The Nash equilibrium, an existence proof

Question

I do not follow here in the -4th line that the equality is achieved only if

$$p_i(s,\alpha)\leq 0$$

for every $s$.

Answer 1

If $p_i(s,\alpha)\leq 0$ for every $s$, then $\alpha'_{i} = \alpha_{i}$, thus we get equality (proving "if" but not "only if").
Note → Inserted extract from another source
Calculated properties

Measurements on AgGaGeS4 (Fdd2) find a band gap of 2.8 eV. With r²SCAN + spin-orbit coupling, we obtain for AGGS (AgGaGeS₄) (space group P1, #1) an E_g (r2SCAN+SOC) of 1.89 eV. Calculations on Sn₂Al₃NiY₃ (space group P-62m, #189) with r²SCAN yield an ω_p of 3.27 eV, an RMS Fermi velocity of 4.00 ×10⁵ m/s, a ρλ of 20.8 ×10⁻¹⁶ Ω m², a lowest free-carrier plasma energy of 2.90 eV, an ω_p,max of 3.45 eV and a product of resistivity and electron mean free path along the most favourable axis of 18.7 ×10⁻¹⁶ Ω m². With r²SCAN, we obtain for Zn₃AgSr₂ (space group Cm, #8) a reflectivity for light of wavelength 450 nm of 63 %, a reflectivity for light of wavelength 550 nm of 62 %, a reflectivity for light of wavelength 633 nm of 63 % and a reflectivity for light of wavelength 650 nm of 63 %. With r²SCAN, we obtain for PrBi2O4Cl (space group P4/mmm) an energy offset between the first and second valence bands of 0.29 eV. Calculations on Ga₂Cu₂Se₃S (space group C2, #5) with r²SCAN yield a Cu 3d electron count per atom (filled states) of 9.8, a Cu 3d-band center vs. VBM (occupied states) of -1.88 eV, a Ga 4s electron count per atom (filled states) of 1.0, a Ga 4s-band center vs. VBM (occupied states) of -8.08 eV, a Ga 4p electron count per atom (filled states) of 1.7 and a Se 4p electron count per atom (filled states) of 4.6. Calculations on NpRbCs₂Br₆ (space group P2₁/c, #14) with r²SCAN+U yield a volume of 43.8 Å³/atom. Calculations on Pd₄Ca₃Si₂ (space group C2/m, #12) with r²SCAN yield an elastic tensor component C44 of 39.7 GPa, an elastic tensor component C55 of 18.2 GPa, an elastic tensor component C66 of 24.9 GPa, an elastic tensor component C15 of -3.2 GPa, an elastic tensor component C25 of 8.2 GPa and an elastic tensor component C35 of 4.0 GPa. Calculations on PdCo₂Ge₂ (space group P4/mbm, #127) with r²SCAN + spin-orbit coupling yield a magnetocrystalline anisotropy constant of 0.13 MJ/m³ and a magnetocrystalline anisotropy (MCA) of 0.027 meV per magnetic atom. Calculations on Tb₃SmCs₄Se₈ (space group R-3m, #166) with r²SCAN+rVV10 yield a Tb–Se nearest-neighbor distance of 2.90 angstrom, a Sm–Se nearest-neighbor distance of 2.93 angstrom and a Cs–Se nearest-neighbor distance of 3.55 angstrom. Calculations on V(C₄O₄)F·2H₂O (space group P2₁/c, #14) with r²SCAN+U+rVV10 yield an elastic tensor component C44 of 16.4 GPa, an elastic tensor component C55 of 25.8 GPa, an elastic tensor component C66 of 19.6 GPa, an elastic tensor component C15 of 6.0 GPa, an elastic tensor component C25 of 4.7 GPa and an elastic tensor component C35 of 53.1 GPa. With r²SCAN, we obtain for Pt₆PdFe₅ (space group Cmmm, #65) a mean atoms-in-molecules (AIM) basin volume for Fe of 10.0 Å3, a mean atoms-in-molecules (AIM) basin volume for Pd of 14.3 Å3 and a mean atoms-in-molecules (AIM) basin volume for Pt of 17.6 Å3. With r²SCAN, we obtain for ordered V₃Ga₀.₅Al₀.₅ (space group Pm-3, #200) a V_zz(V) of -1.82 ×10²¹ V/m², a quadrupole asymmetry parameter for vanadium of 0.68, a V NQCC (absolute value) of 2.29 MHz, a highest ν_NQR(V) of 0.467 MHz, a V_zz(Ga) of 0.76 ×10²¹ V/m² and a quadrupole asymmetry parameter for gallium of 0.00. Calculations on ZnCuIrBa (space group R3m, #160) with r²SCAN yield an Ir–Zn nearest-neighbor distance of 2.53 angstrom, a Cu–Zn nearest-neighbor distance of 2.55 angstrom and a Ba–Cu nearest-neighbor distance of 3.00 angstrom. Calculations on SnAlMo₃Nb₃ (space group R3, #146) with r²SCAN yield a shear modulus of elasticity of 94.4 GPa, an E of 244 GPa, a Poisson ratio of 0.30, a density of 8.75 g/cm3, a hydrostatic bulk modulus of 199 GPa and a universal elastic anisotropy index of 0.26. Calculations on Cs2IrF6 (space group P-3m1) with r²SCAN + spin-orbit coupling yield a magnetocrystalline anisotropy constant of -12.4 MJ/m³ and a magnetocrystalline anisotropy (MCA) of -13 meV per magnetic atom. Calculations on In₂Pd₂Ti₃ (space group R-3m, #166) with r²SCAN yield an average interband contribution to Im(ε) in the 800–2500 nm range of 31.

Suppose there exists an $\hat{s}$ where $p_i(\hat{s},\alpha)> 0$, then for any $s$ where $p_i(s,\alpha)\leq 0$ and $\alpha_{i}^{(s)} > 0$ we have $\alpha_{i}^{\prime(s)} < \alpha_{i}^{(s)}$, which implies: $$\sum_{s:p_{i}(s, \alpha)\leq0} \alpha_{i}^{\prime(s)} < \sum_{s:p_{i}(s, \alpha)\leq0} \alpha_{i}^{(s)}$$ (Note, there must exist such an $s$ because $\alpha_{i}$ cannot result in strictly lower payoff than all pure strategies in its support.) $$\Rightarrow \sum_{s:p_{i}(s, \alpha)>0} \alpha_{i}^{\prime(s)} > \sum_{s:p_{i}(s, \alpha)>0} \alpha_{i}^{(s)}$$ The last implication follows because $\sum\limits_{s}\alpha_{i}^{\prime(s)}=\sum\limits_{s}\alpha_{i}^{(s)}=1$.

Hence, we can say equality is achieved if and only if $p_i(s,\alpha)\leq 0$ for every $s$.